Wednesday, March 16, 2011

A Fly on the Wall



     I put the book down beside me, frustrated that it sounded so easy for their family.  It was another "how to" book that promised to organize my world and change our family for the better.  Was there not something more out there?  I knew the answer to that -- it lay in the leather bound book beside my bed, but I longed for the model I could watch and imitate.

     "God, how do I do this parenting thing?  I feel like I need something I can touch and see." 

     I thought back to the beautiful, Christian families I had observed during my teen years, and wished I had paid more attention.  It looked so easy to raise kids when you weren't the one that was responsible for them . . . and now? 

     I looked over at my four year-old son and my two year-old daughter playing on the worn, brown carpet -- they were so happy and carefree, why couldn't I feel that way?  As I glanced down at my swollen belly, I realized it contained part of the answer . . . with another baby on the way, I knew the demands would continue to increase and I felt inadequate to handle the task at hand.

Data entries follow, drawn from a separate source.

Computed properties of CdZn4S3Se2 (I-4m2)

The starting structure is that of ZnS (F-43m), with 1/5 of the Zn replaced by Cd and 2/5 of the S replaced by Se in one ordered arrangement.

Method
The geometry is from PBEsol (VASP, 450 eV cutoff) under symmetry constraints. Single-point runs followed with the hybrid HSE06 (VASP). Values from the machine-learned potential PET-MAD-S 1.6 follow a separate relaxation.

Computing times, on virtual CPUs of a shared Intel Xeon server
Method | k-points | One run
PBEsol (VASP) | 6×6×6 | 3.1 min on 1 CPU
r2SCAN (VASP) | 6×6×6 | 2.9 min on 6 CPUs
MGGAC (VASP) | 6×6×6 | 3.2 min on 4 CPUs
DD-r2SCANH (VASP) | 3×3×3 | 8.1 min on 4 CPUs
HSE06 (VASP) | 3×3×3 | 5.1 min on 6 CPUs
PET-MAD-S 1.6 | n/a | under 1 s on 1 CPU
One run is the wall time to compute the 10-atom cell from scratch, at fixed geometry with those k-points, plus any analysis of its bands, orbitals and charges, which differs between methods. One run of DD-r2SCANH (VASP) leaves out the run for its permittivity.

The formation energy's elemental references include the S8 molecule.

Structure
The crystal is tetragonal (I-4m2). Its primitive cell in JSON:
{"lattice_angstrom": [[0.0, -3.9165, 0.0], [-3.9165, 0.0, 0.0], [1.9583, -1.9583, -13.9937]], "species": ["S", "S", "S", "Zn", "Zn", "Zn", "Zn", "Se", "Se", "Cd"], "fractional": [[0.1582, 0.3418, 0.6835], [0.75, 0.75, 0.5], [0.3418, 0.1582, 0.3165], [0.6122, 0.3878, 0.7755], [0.2042, 0.7958, 0.5916], [0.7958, 0.2042, 0.4084], [0.3878, 0.6122, 0.2245], [0.9388, 0.5612, 0.1224], [0.5612, 0.9388, 0.8776], [0.0, 0.0, 0.0]]}

Properties
Band gap (eV): PBEsol gives 1.29, HSE06 gives 2.54
Formation energy (eV/atom): PBEsol gives −0.709, PET-MAD-S 1.6 gives −0.917
Volume per atom (Å³): PBEsol gives 21.47, PET-MAD-S 1.6 gives 21.84
Bulk modulus (GPa): PBEsol gives 70, PET-MAD-S 1.6 gives 66

In PBEsol the gap is direct; the valence edge is mainly Se p and S p.

Stability
At 0 K, PBEsol finds no imaginary vibration at the zone centre.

Computed properties of Mg4AuSn (I422)

This crystal was modelled from Mg4PdAl (I422) by replacing Al by Tl, then replacing Pd by Au, then replacing Tl by Sn.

     If only I could be a fly on the wall in a home of a Christian family who knew what they were doing!

     That seemed to be my daily wish.  I would think about it while I vacuumed, while I cooked, while I was with my kids.  I had myself pretty well convinced that if I could be that "fly", I would know what to do, but the opportunities were hard to find.  Instead, I held fast to my daily time with the Lord -- praying and reading His Word -- unaware of how much He intended to do over time.  

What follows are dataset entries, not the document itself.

Monoclinic Ir2Ni6TiSi3 from first principles

This crystal was built from Pt2Ni6GeSi3 (Pm; itself made from Ni2Si by substitution) by replacing Pt by Ir, then replacing Ge by Ti.

How was it computed?
The DFT code relaxed the cell in r2SCAN, with the DFT code's soft PAW datasets, plane waves to 500 eV, Gaussian smearing of 0.1 eV. A copy was also relaxed with PBEsol and the machine-learned potential PET-OMat-S.

Computing times, on virtual CPUs of a shared Intel Xeon (Granite Rapids) server
Method | k-points | One run
r2SCAN | 6×8×4 | 2.7 min on 6 CPUs
PBEsol | 6×8×4 | 2.4 min on 2 CPUs
r2SCAN (second run) | 6×8×4 | 2.2 min on 4 CPUs
PET-OMat-S | n/a | under 1 s on 1 CPU
One run is the wall time to compute the 12-atom cell from scratch, at fixed geometry with those k-points, plus any analysis of its bands, orbitals and charges, which differs between methods.

The properties listed below are for a state with no moment on Ni. The density of states is a broadened average over interpolated bands, and can be 20% or more from the value at the Fermi level itself.

What does the calculation predict?
Formation energy (eV/atom): r2SCAN gives −0.532, PBEsol gives −0.584, PET-OMat-S gives −0.526
Volume per atom (Å³): r2SCAN gives 11.79, PBEsol gives 11.70, PET-OMat-S gives 12.08
Bulk modulus (GPa): PET-OMat-S gives 208
Density of states within 0.4 eV of E_F (states/eV per atom): r2SCAN gives 0.44, PBEsol gives 0.47

It has no band gap in r2SCAN.

What is known of its stability?
At 0 K, PET-OMat-S finds no imaginary vibration in a supercell of 48 atoms.

Where are the atoms?
data_Ir2Ni6TiSi3
_symmetry_space_group_name_H-M 'Pm'
_symmetry_Int_Tables_number 6
_cell_length_a 5.122
_cell_length_b 3.762
_cell_length_c 7.342
_cell_angle_alpha 90
_cell_angle_beta 90.79
_cell_angle_gamma 90
loop_
_atom_site_label
_atom_site_fract_x
_atom_site_fract_y
_atom_site_fract_z
Si1 0.6565 0.5 0.5986
Si2 0.7846 0 0.1115
Si3 0.2113 0.5 0.8971
Ni1 0.4564 0 0.7206
Ni2 0.5663 0.5 0.2549
Ni3 0.0703 0.5 0.2117
Ni4 0.3412 0 0.0604
Ni5 0.6468 0.5 0.9265
Ni6 0.1533 0.5 0.5776
Ti1 0.3233 0 0.3932
Ir1 0.9609 0 0.8094
Ir2 0.829 0 0.4385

     I wanted an instant fix; but God wanted change that would last.  

____________________
 (nine years later)

     I put the book down gently, grateful for the wisdom I had gained.  It was the same leather bound book I had wondered at years ago, but now I had learned the truth . . . as much as there are many wonderful books I can grow and learn from, there is only ONE that will change my life and fill me with the wisdom I crave.  It is God's Word.

     Now I have the perspicuous vantage point, that had I been given my wish of being a fly on a wall, I would not have understood God's desire for what He wanted my family to look like.  I would have tried to make my family into someone else's family, instead of the unique personality that God wanted to mold within our own family. 

     If only I could have rested in that knowledge nine years ago . . . that as long as I seek God for His wisdom and next steps in our lives and family, He continues to shape us into what He plans.  As long as I rest in His Word being the greatest source for all that I need, He will grow me to become more like Him.  There are still books outside of the Word, that I treasure for their wisdom, but even then, it is the ways that they point me back to God and His Word that I find the strength.

     Why would I want to become like someone else, when He has made available everything I need to keep growing in being more like Him?

"That your faith might not
rest on men's wisdom, but
on God's power."
I Corinthians 2:5

1 comment:

  1. Thanks for sharing the wisdom that only time & experience can bring. I know I must learn what He has in store for me from that same leather bound book...but I still would like to be a fly on your wall - just for a few days.